Harrison would follow up his frank call to carve up Pakistan by addressing the issue of Chinese-Pakistani relations in a March 2011 piece titled, “The Chinese Cozy Up to the Pakistanis.” He begins by stating,
“China’s expanding reach is a natural and acceptable accompaniment of its growing power—but only up to a point. ”
He then reiterates his call for extraterritorial meddling in Pakistan by saying:
“to counter what China is doing in Pakistan, the United States should play hardball by supporting the movement for an independent Baluchistan along the Arabian Sea and working with Baluch insurgents to oust the Chinese from their budding naval base at Gwadar. Beijing wants its inroads into Gilgit and Baltistan to be the first step on its way to an Arabian Sea outlet at Gwadar.”

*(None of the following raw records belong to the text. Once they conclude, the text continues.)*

Formula & Symmetry & System & Functional & Result \\
\hline
ScSi & Pnma & - & MACE-MPA-0 (machine-learned potential) & isotropic shear modulus μ (Hill approximation) 70.26 GPa; Young's modulus (Voigt–Reuss–Hill average) 168.9 GPa; polycrystalline Poisson's ratio ν (Hill average) 0.202; isotropic aggregate V$_P$ 7.479 km/s; shear sound speed (polycrystalline) 4.571 km/s; Debye temperature derived from elastic moduli 573.0 K \\
Pb$_5$CoGd & #123 & lattice parameters set to GdCoIn$_5$ values & DFT-PBEsol & DOS near E$_F$ (about ±0.2 eV) 0.657 states/eV per atom; spin polarisation in the vicinity of the Fermi level -6.67 %; largest atomic spin magnetic moment 6.892 μ_B \\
Q: What does GFN1-xTB (tight binding) give for 1T-NbSe2?
A: The mean atomic volume is 17.3 Å³/atom.
In experiments on NbSe2 (P-6m2), the volume is 21.56 Å³/atom (diffraction).

Q: What does PBE give for ordered In0.2Ga0.4Al0.4Sb [No. 160] ((0001) biaxial strain, ε = +1%)?
A: The mean atomic volume is 31.8 Å³/atom.

Q: What does vdW-DF-cx give for ordered KCl0.5Br0.5 [No. 166] (+3% [11-20] uniaxial strain)?
A: The mean atomic volume is 34.1 Å³/atom.

Task: estimate the r2SCAN result for alpha-CsSnI3 [No. 221].
Answer: VRH Poisson's ratio 0.285, isotropic aggregate VP 2.601 km s⁻¹, isotropic aggregate VS 1.426 km s⁻¹ and Debye characteristic temperature from elastic data 129.6 K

DFT results

ZrNbZn6 (space group P4/mmm), Ag substituting for Zn (next to 4 Nb and 8 Zn), 1 in 24 by DFT-r2SCAN -> a-axis length 4.001 Å, unit-cell edge length c 7.881 Å, ⟨dNN⟩ (dopant site, 12-fold coordination) 2.807 Å, volume change per atom 0.973 %
Hf2ZrS4Se2 (space group Cm), ultrathin sheet, 2-layer by DFT (LDA) -> directionally averaged hole effective mass (harmonic mean) 0.190 m_0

Clearly, US geopolitical policy makers have put much time and effort into the destabilization of Pakistan, using NATO’s presence in neighboring Afghanistan as a means of executing it. With China’s containment becoming an increasing obsession among US policy makers, understanding how Pakistan’s destabilization plays a role in such containment is essential in assessing how far the US is willing to go in South Asia. With NATO troops slated to begin permanently pulling out of Afghanistan, Gall’s attempt to dust off a narrative that will give those NATO troops a new mandate to linger on in the region may be a tentative first step in attempting to sell a confrontation with Pakistan to Western audiences.
There is also the possibility that Gall is simply using recycled news from 2011 onward to sell her book – capitalizing on a geopolitical campaign that has long since unraveled for a West increasingly showing signs of irreversible and accelerating decline. However, it is essential to understand where Gall’s narrative is being drawn from, the deception it constitutes, and the purpose for that deception within the context of the West’s plans against both Pakistan and on a larger scale, for the encirclement and containment of China. Understanding such deceptions inoculates the Western public against another costly and protracted conflict that will benefit neither themselves nor the Pakistani people.